EXCERPT TO READ
▼▼▼
Developing Your Process Architecture: What Does A Good End-to-End Process Architecture Look Like?
A process architecture can take many forms and can be easy to do. I have seen a lot of variation, however, and sadly most are not useful for actually operating or managing the business or creating value. Most are too functional, meaning they often line up too conveniently with the organization structure and therefore are not versatile enough to withstand an organizational realignment. That's what you get when you start by asking people in the organization 'what do you do?' as opposed to starting with the external stakeholders and the products and services they deliver, create, and receive.
Another potential pitfall is architectures mostly created by blindly copying a process framework. Frameworks can be extremely useful, but most do not deal well with end-to-end value creation, although they may have a lot of the bits and pieces needed somewhere. They have most of the parts, but the assembly of them into a working value chain is often a problem. I know that all the parts to build a car are in the car-parts catalog, but those parts are not categorized by how you want the car to drive. A useful process architecture must be built from the point of view of the work that must be performed to add value along a chain of activities all the way out to the external world. That means coming inside, starting from the outside, and being agnostic to the organizational groups or the parts catalog. The parts have to be assembled for a purpose.
▲▲▲
REQUIRED WORK
According to the excerpt on process architecture, what do most process frameworks not deal well with?

DATA SHOWN
▼▼▼
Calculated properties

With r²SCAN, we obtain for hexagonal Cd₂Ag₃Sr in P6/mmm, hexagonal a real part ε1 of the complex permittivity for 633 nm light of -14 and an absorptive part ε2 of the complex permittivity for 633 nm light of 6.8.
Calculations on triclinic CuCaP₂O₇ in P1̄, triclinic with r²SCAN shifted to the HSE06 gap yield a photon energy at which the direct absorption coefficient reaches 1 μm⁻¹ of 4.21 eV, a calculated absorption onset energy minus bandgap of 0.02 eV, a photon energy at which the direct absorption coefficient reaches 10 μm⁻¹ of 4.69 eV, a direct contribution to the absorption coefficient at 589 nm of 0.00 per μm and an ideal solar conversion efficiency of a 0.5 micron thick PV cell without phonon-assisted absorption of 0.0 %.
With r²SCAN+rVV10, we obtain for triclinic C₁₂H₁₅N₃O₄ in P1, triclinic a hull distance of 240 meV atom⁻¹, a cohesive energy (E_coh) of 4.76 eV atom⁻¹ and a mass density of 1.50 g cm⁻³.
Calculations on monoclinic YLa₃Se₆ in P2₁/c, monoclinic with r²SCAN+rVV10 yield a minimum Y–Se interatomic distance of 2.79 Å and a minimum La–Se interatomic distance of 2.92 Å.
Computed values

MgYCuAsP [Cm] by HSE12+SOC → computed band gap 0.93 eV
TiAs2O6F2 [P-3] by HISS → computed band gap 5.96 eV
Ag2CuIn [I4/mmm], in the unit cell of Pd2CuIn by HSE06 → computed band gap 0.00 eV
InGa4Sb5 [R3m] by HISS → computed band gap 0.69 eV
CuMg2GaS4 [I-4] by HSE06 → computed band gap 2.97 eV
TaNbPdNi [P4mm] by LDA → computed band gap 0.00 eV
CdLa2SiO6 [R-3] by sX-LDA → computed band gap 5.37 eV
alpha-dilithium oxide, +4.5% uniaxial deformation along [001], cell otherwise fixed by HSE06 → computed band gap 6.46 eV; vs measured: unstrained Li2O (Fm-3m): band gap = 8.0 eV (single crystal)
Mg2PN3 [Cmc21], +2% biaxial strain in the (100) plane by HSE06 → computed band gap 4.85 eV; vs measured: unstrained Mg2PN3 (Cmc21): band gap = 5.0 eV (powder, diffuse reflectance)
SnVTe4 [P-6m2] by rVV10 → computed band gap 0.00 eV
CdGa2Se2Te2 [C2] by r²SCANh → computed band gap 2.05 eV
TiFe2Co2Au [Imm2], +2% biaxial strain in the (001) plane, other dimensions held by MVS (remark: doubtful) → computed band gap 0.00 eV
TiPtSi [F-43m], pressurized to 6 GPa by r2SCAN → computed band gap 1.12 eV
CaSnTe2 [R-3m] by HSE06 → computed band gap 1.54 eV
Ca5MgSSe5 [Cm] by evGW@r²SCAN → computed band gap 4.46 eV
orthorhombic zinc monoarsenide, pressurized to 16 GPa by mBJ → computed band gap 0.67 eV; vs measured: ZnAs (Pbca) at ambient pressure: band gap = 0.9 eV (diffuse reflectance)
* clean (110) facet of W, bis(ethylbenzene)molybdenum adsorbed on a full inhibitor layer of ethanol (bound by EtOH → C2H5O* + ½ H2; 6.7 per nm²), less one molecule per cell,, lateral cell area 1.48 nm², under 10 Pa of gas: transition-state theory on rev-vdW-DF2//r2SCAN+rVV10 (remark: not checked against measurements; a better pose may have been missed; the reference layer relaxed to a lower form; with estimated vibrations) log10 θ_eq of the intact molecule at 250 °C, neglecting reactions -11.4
▲▲▲
▼▼▼
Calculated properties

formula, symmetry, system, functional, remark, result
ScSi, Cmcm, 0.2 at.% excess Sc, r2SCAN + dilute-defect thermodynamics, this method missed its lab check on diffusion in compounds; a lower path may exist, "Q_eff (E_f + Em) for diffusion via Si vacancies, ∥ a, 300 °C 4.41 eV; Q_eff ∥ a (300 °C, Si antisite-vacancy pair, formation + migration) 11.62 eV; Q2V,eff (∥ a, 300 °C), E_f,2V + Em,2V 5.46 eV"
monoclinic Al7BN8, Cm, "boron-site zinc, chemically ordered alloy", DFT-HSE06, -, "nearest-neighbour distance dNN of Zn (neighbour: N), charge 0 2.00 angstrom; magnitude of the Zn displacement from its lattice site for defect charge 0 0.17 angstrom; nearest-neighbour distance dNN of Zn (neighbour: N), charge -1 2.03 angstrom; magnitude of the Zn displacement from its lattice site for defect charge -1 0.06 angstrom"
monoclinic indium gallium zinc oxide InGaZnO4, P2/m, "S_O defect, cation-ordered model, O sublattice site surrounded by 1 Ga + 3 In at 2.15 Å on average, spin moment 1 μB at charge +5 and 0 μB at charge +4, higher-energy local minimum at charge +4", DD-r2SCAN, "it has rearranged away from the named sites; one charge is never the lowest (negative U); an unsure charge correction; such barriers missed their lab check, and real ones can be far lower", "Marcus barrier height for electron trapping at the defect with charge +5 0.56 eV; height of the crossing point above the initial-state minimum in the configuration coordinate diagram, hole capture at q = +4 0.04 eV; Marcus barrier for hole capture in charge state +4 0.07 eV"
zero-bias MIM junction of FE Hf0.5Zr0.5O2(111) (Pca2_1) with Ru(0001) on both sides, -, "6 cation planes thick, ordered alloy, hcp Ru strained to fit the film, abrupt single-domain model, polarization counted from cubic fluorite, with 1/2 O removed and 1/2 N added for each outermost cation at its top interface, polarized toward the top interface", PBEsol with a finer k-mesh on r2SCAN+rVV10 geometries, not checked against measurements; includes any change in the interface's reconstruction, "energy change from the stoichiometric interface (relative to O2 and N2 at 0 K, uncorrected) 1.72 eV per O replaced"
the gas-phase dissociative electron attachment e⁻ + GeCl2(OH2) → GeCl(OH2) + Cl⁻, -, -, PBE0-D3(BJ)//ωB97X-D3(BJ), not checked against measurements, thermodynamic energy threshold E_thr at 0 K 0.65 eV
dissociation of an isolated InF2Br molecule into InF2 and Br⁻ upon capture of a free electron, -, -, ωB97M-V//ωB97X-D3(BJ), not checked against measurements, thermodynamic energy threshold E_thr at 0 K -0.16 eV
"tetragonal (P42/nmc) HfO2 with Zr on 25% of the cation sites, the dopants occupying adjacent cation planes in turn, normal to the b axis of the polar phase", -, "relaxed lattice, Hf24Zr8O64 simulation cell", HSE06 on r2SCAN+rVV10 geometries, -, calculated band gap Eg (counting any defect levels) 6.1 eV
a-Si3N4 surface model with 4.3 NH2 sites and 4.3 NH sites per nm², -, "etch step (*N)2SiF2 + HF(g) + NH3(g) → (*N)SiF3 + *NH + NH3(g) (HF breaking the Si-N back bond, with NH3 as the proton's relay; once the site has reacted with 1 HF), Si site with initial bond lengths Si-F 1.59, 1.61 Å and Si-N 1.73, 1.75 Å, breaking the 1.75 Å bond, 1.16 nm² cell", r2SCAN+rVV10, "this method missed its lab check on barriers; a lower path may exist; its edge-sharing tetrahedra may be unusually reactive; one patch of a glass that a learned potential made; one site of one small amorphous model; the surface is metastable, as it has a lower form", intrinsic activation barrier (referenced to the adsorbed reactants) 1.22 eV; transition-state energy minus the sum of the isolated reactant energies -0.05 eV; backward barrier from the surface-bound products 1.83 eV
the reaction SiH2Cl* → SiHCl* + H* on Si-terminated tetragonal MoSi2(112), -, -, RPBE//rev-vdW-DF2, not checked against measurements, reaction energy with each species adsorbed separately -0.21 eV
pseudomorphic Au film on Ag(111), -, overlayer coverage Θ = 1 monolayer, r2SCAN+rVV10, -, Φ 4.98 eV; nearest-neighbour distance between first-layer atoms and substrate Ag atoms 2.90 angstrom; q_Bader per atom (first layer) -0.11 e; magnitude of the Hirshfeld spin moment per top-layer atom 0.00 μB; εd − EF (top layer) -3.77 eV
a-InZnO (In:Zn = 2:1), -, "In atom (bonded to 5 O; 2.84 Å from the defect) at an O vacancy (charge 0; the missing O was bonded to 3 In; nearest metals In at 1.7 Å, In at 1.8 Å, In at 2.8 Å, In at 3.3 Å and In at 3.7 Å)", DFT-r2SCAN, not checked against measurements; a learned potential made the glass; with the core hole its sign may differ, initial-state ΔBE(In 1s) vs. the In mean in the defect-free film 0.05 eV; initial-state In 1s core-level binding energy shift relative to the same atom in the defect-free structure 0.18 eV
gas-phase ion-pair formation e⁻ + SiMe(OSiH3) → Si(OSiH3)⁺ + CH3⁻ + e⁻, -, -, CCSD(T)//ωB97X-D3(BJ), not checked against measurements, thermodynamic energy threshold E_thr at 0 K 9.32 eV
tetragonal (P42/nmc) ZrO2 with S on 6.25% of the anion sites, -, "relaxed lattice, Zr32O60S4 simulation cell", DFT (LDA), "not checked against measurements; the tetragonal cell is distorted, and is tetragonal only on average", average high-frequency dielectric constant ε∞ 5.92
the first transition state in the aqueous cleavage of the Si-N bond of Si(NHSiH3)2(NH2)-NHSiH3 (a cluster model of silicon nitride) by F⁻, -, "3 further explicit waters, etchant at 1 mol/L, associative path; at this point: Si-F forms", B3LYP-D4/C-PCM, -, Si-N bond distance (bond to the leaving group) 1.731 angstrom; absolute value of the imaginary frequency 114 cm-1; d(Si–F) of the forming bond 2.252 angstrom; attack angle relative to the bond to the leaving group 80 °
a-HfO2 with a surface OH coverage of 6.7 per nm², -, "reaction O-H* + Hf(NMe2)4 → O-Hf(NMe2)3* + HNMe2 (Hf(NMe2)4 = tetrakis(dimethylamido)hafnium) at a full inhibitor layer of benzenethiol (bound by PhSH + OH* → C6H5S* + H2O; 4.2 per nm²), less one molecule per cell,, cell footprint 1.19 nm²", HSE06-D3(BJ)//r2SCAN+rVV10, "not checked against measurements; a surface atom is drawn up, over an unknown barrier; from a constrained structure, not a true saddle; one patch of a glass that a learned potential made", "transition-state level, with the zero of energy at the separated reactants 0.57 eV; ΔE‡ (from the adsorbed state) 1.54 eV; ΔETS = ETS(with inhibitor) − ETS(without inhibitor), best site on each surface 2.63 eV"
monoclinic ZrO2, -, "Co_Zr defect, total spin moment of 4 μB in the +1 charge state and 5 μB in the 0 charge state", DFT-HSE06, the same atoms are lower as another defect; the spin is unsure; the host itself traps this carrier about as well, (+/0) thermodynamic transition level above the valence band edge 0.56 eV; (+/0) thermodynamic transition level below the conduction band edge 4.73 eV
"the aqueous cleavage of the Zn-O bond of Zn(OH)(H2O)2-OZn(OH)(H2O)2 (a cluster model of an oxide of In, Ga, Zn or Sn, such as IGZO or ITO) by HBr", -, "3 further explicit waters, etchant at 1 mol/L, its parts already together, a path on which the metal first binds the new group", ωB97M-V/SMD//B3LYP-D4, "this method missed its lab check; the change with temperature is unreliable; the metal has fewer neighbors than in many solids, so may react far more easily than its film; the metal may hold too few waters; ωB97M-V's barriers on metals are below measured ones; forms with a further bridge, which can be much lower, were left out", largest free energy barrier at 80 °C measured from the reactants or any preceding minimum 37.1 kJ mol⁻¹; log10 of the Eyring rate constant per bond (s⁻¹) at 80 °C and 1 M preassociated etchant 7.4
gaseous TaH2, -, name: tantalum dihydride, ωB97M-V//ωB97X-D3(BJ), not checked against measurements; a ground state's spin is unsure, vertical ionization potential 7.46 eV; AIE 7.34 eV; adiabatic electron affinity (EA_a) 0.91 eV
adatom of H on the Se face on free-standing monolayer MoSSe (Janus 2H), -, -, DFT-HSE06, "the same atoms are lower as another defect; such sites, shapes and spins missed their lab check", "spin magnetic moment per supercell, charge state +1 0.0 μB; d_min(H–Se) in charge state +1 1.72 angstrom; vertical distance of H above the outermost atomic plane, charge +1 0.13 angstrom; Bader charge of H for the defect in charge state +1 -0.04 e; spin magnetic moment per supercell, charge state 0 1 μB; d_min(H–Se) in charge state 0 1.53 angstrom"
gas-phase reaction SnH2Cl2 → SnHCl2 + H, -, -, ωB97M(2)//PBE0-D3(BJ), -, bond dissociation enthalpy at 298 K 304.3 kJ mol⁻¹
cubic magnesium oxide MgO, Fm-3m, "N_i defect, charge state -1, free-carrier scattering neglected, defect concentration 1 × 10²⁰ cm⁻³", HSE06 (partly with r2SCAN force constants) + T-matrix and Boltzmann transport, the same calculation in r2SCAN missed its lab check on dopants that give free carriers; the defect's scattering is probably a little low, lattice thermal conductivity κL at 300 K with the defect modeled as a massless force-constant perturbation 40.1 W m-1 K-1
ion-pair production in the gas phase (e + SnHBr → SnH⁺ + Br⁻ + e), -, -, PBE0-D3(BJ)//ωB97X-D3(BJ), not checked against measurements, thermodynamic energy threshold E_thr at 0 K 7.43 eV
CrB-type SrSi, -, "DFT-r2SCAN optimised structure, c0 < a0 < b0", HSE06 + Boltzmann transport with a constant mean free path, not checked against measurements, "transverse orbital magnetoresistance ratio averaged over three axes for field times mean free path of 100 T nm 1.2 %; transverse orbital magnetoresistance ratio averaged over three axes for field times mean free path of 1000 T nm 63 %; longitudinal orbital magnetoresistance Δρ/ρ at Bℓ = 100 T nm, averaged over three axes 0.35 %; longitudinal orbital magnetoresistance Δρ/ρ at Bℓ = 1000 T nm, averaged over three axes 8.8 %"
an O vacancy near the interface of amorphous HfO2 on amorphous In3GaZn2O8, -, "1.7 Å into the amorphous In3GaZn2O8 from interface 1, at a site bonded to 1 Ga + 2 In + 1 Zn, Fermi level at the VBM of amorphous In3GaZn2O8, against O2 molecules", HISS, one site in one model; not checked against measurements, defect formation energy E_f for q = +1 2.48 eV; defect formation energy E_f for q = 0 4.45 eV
▲▲▲
▼▼▼
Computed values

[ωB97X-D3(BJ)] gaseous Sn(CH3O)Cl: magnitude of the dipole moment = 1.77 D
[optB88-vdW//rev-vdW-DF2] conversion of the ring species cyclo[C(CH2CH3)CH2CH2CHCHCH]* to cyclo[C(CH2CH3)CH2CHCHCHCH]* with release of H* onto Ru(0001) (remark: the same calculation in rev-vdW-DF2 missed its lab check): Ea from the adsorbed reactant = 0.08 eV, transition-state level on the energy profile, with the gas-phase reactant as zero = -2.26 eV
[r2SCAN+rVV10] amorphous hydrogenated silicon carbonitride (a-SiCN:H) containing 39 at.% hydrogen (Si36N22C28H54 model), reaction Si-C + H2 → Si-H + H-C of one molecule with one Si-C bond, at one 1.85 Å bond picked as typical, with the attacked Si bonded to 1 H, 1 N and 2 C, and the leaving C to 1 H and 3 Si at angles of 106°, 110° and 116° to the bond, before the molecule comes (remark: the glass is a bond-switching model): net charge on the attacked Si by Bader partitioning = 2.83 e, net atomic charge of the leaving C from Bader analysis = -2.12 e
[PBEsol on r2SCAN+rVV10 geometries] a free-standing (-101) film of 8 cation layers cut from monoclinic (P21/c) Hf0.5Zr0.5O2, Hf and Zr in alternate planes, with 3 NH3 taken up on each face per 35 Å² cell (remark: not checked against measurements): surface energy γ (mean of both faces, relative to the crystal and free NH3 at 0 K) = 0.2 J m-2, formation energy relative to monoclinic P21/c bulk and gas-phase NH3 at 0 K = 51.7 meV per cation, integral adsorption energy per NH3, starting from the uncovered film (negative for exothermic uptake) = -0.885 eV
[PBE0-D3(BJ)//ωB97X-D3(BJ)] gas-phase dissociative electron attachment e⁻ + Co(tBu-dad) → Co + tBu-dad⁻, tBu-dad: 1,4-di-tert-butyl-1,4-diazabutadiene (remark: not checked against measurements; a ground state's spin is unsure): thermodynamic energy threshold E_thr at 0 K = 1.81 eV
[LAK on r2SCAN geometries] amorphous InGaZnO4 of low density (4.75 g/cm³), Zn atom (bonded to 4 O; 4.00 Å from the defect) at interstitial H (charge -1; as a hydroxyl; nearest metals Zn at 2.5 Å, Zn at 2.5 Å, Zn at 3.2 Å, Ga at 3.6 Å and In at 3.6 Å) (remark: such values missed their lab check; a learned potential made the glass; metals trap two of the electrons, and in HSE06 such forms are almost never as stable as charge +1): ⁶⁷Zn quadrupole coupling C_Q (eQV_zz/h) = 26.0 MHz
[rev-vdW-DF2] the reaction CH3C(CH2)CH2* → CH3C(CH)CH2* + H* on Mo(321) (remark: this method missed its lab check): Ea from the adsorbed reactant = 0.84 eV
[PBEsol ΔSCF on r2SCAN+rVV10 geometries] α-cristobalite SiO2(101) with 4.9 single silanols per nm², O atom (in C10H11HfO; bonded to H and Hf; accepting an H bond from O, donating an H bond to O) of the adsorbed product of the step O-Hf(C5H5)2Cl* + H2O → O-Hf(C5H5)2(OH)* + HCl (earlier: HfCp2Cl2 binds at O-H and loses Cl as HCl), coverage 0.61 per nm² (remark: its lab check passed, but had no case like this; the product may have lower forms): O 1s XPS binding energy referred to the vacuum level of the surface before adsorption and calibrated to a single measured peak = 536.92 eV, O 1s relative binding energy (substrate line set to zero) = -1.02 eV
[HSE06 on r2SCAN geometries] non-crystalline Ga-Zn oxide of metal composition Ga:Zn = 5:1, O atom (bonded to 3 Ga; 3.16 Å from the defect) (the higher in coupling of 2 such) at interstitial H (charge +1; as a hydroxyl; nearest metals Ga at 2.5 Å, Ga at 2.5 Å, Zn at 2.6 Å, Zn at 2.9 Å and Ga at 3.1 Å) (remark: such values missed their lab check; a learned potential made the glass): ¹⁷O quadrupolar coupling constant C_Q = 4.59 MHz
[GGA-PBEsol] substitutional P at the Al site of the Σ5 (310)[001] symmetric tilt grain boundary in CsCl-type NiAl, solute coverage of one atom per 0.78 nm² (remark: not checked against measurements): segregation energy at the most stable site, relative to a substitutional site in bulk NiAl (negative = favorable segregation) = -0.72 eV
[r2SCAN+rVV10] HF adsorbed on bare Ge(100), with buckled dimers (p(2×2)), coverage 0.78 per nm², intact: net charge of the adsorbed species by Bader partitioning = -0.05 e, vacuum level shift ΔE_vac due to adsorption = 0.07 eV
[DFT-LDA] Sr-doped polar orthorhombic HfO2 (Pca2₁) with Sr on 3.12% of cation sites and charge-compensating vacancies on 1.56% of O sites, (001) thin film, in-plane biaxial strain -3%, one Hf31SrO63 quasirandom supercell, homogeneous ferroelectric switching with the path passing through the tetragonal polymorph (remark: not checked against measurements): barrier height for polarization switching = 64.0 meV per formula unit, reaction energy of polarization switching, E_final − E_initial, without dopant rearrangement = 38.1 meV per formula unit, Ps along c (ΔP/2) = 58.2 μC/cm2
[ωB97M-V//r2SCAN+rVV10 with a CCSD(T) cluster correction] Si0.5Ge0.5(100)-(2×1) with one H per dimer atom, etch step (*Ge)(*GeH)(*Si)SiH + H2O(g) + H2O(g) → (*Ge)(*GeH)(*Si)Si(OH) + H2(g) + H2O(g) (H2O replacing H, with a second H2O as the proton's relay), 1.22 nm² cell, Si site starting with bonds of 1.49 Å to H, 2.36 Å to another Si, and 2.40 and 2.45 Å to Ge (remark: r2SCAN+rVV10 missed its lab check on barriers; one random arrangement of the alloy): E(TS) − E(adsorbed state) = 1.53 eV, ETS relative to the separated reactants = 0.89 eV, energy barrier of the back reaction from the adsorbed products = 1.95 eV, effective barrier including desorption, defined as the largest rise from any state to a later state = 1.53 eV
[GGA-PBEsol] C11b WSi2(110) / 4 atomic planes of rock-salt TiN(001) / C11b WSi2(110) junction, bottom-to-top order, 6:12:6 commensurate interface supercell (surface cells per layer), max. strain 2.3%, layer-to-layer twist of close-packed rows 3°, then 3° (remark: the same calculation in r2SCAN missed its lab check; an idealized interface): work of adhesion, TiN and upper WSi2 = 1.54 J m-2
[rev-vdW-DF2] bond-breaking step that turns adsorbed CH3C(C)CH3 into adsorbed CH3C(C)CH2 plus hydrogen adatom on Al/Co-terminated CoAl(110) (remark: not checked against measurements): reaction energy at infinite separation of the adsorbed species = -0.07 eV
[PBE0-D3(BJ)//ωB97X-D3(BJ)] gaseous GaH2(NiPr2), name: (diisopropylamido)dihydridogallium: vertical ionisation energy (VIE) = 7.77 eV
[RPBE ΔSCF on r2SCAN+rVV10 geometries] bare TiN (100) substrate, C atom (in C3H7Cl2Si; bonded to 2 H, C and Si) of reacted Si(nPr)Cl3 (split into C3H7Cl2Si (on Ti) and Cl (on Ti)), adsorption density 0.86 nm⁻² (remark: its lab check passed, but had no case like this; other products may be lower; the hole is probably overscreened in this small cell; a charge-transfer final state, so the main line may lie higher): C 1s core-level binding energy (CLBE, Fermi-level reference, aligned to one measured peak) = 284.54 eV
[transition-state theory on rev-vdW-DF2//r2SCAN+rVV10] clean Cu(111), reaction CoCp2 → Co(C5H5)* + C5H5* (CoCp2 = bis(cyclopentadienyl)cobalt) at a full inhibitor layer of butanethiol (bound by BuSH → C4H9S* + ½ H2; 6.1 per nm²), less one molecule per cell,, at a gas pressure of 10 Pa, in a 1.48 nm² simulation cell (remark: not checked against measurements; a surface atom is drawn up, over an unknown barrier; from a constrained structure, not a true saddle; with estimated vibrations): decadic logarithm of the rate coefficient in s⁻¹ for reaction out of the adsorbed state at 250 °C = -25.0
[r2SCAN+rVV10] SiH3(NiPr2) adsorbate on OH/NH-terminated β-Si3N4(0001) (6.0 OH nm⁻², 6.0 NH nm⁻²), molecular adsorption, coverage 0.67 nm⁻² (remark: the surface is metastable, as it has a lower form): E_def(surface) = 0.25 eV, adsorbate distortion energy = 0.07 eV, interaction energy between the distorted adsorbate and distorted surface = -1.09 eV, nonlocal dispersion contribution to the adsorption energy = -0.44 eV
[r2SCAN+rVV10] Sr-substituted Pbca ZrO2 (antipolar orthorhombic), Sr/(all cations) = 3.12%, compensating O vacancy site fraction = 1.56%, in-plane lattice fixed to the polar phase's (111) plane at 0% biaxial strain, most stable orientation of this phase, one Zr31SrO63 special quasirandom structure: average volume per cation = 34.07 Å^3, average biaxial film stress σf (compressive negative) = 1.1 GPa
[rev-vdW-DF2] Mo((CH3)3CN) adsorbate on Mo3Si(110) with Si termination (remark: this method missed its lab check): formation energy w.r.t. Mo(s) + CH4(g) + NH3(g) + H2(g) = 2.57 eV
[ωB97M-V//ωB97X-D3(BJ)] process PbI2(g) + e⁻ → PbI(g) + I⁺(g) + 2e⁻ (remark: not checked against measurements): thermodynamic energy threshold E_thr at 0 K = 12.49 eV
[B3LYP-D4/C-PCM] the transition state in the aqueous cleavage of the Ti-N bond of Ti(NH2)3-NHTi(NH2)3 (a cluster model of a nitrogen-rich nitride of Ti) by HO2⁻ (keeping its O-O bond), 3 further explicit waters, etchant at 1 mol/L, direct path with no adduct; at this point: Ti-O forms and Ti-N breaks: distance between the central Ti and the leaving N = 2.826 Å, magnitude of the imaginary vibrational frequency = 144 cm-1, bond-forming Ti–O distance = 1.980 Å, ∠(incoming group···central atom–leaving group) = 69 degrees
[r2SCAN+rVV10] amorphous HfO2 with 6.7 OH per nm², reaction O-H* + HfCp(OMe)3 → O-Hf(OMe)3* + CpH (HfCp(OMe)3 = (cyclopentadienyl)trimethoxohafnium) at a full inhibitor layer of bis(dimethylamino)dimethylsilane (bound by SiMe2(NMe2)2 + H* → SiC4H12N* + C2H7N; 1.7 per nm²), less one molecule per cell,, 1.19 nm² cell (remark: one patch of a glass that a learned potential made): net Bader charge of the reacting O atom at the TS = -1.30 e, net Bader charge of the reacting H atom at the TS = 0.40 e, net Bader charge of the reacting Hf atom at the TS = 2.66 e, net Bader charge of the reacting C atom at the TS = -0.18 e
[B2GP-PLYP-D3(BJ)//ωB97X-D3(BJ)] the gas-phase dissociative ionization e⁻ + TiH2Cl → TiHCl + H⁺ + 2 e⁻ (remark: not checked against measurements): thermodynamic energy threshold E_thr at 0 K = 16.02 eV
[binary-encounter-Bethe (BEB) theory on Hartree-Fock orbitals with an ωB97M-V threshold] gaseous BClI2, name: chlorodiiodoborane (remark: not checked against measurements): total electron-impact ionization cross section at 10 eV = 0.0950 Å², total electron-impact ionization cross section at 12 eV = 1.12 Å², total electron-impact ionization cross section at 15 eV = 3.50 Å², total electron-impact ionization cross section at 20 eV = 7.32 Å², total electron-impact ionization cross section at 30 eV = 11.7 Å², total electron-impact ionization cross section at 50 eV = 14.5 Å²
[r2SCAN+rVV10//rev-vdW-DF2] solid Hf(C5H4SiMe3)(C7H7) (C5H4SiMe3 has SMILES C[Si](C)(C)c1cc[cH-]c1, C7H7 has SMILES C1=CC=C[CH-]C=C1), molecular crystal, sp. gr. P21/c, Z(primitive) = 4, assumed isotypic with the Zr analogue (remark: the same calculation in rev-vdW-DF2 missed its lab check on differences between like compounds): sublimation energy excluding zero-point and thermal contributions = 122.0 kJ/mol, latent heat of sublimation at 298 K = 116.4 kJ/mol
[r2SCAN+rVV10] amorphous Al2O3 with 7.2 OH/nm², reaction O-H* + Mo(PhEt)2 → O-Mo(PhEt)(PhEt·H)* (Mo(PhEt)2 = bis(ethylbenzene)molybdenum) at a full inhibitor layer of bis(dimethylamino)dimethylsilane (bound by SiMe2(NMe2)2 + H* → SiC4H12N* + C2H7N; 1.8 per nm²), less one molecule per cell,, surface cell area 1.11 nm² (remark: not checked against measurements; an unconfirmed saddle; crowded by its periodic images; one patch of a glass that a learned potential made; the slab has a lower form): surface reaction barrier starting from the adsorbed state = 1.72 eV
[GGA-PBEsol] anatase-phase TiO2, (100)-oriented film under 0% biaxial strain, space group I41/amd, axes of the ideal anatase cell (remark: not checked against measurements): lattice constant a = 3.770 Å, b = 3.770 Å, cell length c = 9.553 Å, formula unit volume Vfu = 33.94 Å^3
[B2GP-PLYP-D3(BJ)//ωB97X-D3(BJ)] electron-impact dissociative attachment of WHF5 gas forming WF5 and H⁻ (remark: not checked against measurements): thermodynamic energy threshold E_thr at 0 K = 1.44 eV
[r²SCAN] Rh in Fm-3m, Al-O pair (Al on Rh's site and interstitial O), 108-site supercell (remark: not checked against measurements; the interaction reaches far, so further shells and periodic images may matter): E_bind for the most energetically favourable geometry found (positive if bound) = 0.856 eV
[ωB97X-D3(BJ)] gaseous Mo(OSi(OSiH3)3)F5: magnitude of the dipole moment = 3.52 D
▲▲▲
RESPONSE TO THIS TASK
End-to-end value creation.